Groups keyboard shortcuts have been updated
Dismiss
See shortcuts

Side effects of clang plugin forcing out-of-line constructors

129 views
Skip to first unread message

Devon Loehr

unread,
Sep 16, 2024, 12:25:17 PM9/16/24
to cxx
One of our clang plugin checks forces constructors/destructors to be declared out-of-line for complex classes (documentation), which reduces binary size. Unfortunately, this has several negative consequences.

One of them is that it disqualifies classes which otherwise would qualify as aggregates, prevents them from being trivially copyable, etc (crbug.com/355003174).
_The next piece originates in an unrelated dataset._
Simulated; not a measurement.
{"formula": "Mn3Al10", "space_group": "P6_3/mmc", "property": "dilute substitutional solute", "of": {"solute": "Fe"}, "method": {"name": "r²SCAN supercell, relaxed in a fixed cell and corrected for its strain", "program": "dft", "known_error": "In pure non-magnetic metals, plain r²SCAN missed 22 measured heats of solution by 0.13 eV on average and up to 0.5, 32 changes of volume by 0.6 Å³ and up to 3.8, with transition metals' the worst, and 18 bindings with a vacancy by 0.07 eV and up to 0.2, and all three heats at saturation were 0.3 to 0.7 eV too high; no compound was checked; no magnet was checked in this functional."}, "notes": ["One atom of Fe took the place of one of Mn or Al in an antiferromagnetic supercell of 78 atoms that repeats every 10.9 Å, and the atoms were relaxed in the fixed cell. Each of four unlike sites was calculated.", "An element's sites are numbered in the order in which the structure lists them.", "The remaining notes are on the crystal's structure and ground state.", "r²SCAN can give a metal moments that are too large, or that the real one lacks, and can choose the wrong order."], "structure": {"cell": {"a": 7.517, "c": 7.864}, "sites": [["Mn", "6h", 0.1173, 0.2346, 0.25], ["Al", "2a", 0, 0, 0], ["Al", "6h", 0.4574, 0.9148, 0.25], ["Al", "12k", 0.2041, 0.4082, 0.5632]], "relaxed_in": "r²SCAN", "starting_structure": "a calculated one from the Materials Project"}, "values": {"replaces": "Mn", "heat_of_solution_from_its_element_eV": -0.91, "chemical_potential_of_the_replaced_atom_for_that_heat_from_its_element_eV": -0.93, "heat_of_solution_at_saturation_eV": 0.03, "change_of_volume_Å3_per_solute_atom": -2.4, "solute_moment_μB": 2.0}, "ground_state": {"method": "r²SCAN", "program": "dft", "energy_above_hull_meV_per_atom": 0, "magnetic_order": "antiferromagnetic"}, "notes_on_the_results": {"notes": ["Its heat of solution on Mn is −0.91 eV, counted from ferromagnetic bcc Fe (space group Im-3m), so dissolving it gives off heat. That is for the growth of the host that favours the solute most, with a chemical potential, counted from the element at 0 K, of −0.93 eV for Mn, in equilibrium with elemental Al. The heat would be 0.16 eV on Al2, 0.30 eV on Al3 and 0.35 eV on Al1, in the growth that favours each. So those differences needn't be site preferences. The Fe prefers the site of Mn to that of Al2 by 1.17 eV where the host is grown poorest in Mn, and the site of Mn to that of Al2 by 0.73 eV where it is poorest in Al. At saturation the heat on Mn is 0.03 eV, with chemical potentials, counted from the elements at 0 K, of −0.94 eV for Fe and −0.93 eV for Mn, in equilibrium with elemental Al and solid Fe₄Al₁₃ from the Materials Project. The higher the heat at saturation, the less dissolves. r²SCAN puts the magnetic metal Fe too low in energy beside many of its compounds, so a heat that is counted from it may be some tenths of an eV too high, above all where the solute loses its moment.", "With the Fe on Mn, relaxing moves the nearest atoms: 10 Al by under 0.01 Å on average; 2 Mn by 0.01 Å inwards. The Fe stays on the site, and as nearest neighbours has 10 Al at 2.42 to 2.74 Å and 2 Mn at 2.64 Å. By the cell's stress and the host's bulk modulus, each atom of Fe would shrink the crystal by 2.4 Å³, or 16% of a mean atom's volume. The Fe has a moment of 1.96 μB. A real solute's may fluctuate or be screened, which this calculation can't show, and its size and heat depend on it. The cell has a net moment of 0.39 μB, against the solute's.", "On Al2 the Fe would change the volume by −4.5 Å³, has a moment of 2.55 μB, and has 2 Mn at 2.48 Å and 10 Al at 2.70 to 2.89 Å. On Al3 it would change the volume by −2.9 Å³, has a moment of 2.75 μB, and has 10 Al at 2.64 to 2.98 Å and 3 Mn at 2.67 to 2.81 Å. On Al1 it would change the volume by −2.3 Å³, has a moment of 2.44 μB, and has 6 Mn at 2.43 to 2.51 Å and 6 Al at 2.65 Å.", "No site between the atoms was calculated. Each cell was relaxed again after the Fe had been pushed 0.3 Å off its place, so that no symmetry could hold it. That gained no more than 0.02 eV. A lower form may still have been missed. Zero-point motion and the entropy of vibrations are left out."]}, "run_times": {"this_property": ["Choice of a supercell: 2 s on 16 vCPUs (AMD EPYC).", "r²SCAN single point (26 atoms, 525 k-points, spin-polarised): 10 s on one H100 GPU.", "r²SCAN single point, 14 runs (spin-polarised): from 48 s (78 atoms, 3×3×3 k-mesh) to 9.2 min (78 atoms, 175 k-points) on 16 vCPUs (AMD EPYC), summing to 45 min.", "r²SCAN relaxation in a fixed cell, 12 runs (78 atoms, 3×3×3 k-mesh, spin-polarised): from 57 s (4 steps) to 3.4 min (6 steps) on 16 vCPUs (AMD EPYC), summing to 27 min.", "Together these used 19 vCPU-hours and 10 s of an H100.", "Its runs, timed or not, include those on the perfect crystal, but not any shared ones behind its elements' energies and its competing phases."]}}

This can lead to annoying hacks to work around it, and prevents some handy patterns like designated initializers.

Less directly, a recent bug brought up the fact that we have many classes which are "accidentally" not moveable, because they have a copy constructor but no move constructor. One cause of this is that our style plugin will require users to define a copy constructor, but won't force them to make a move constructor along with it.

Drawing from the linked discussions, it seems there are a number of things we could do to try to address this (not necessarily mutually exclusive):
  1. Update the plugin to require explicitly defining move constructors per the rule of 5 (even if just default/delete).
  2. Update just the plugin's message to recommend adding a move constructor whenever it requires adding a copy constructor.
  3. Add an easier way to opt-out of this check.
  4. Remove this check from the plugin entirely.
  5. Alongside (3) or (4), see if we can tweak LLVM inlining heuristics to reduce the binary size impact.
  6. Enable the performance-move-const-arg flag in clang-tidy, which (among other things) highlights some of the issues with classes that lack move constructors  (crbug/364788123).
Personally I'd lean towards (1), (3), and eventually (6). (1) helps adhere to C++ guidelines, and (6) seems to be providing useful information. (3) lets us choose the rule of 0 when necessary, allowing us to benefit from things like aggregates which have the right behavior only if we don't interfere. It's frustrating that we need to make this choice, but I don't know of any way to avoid it.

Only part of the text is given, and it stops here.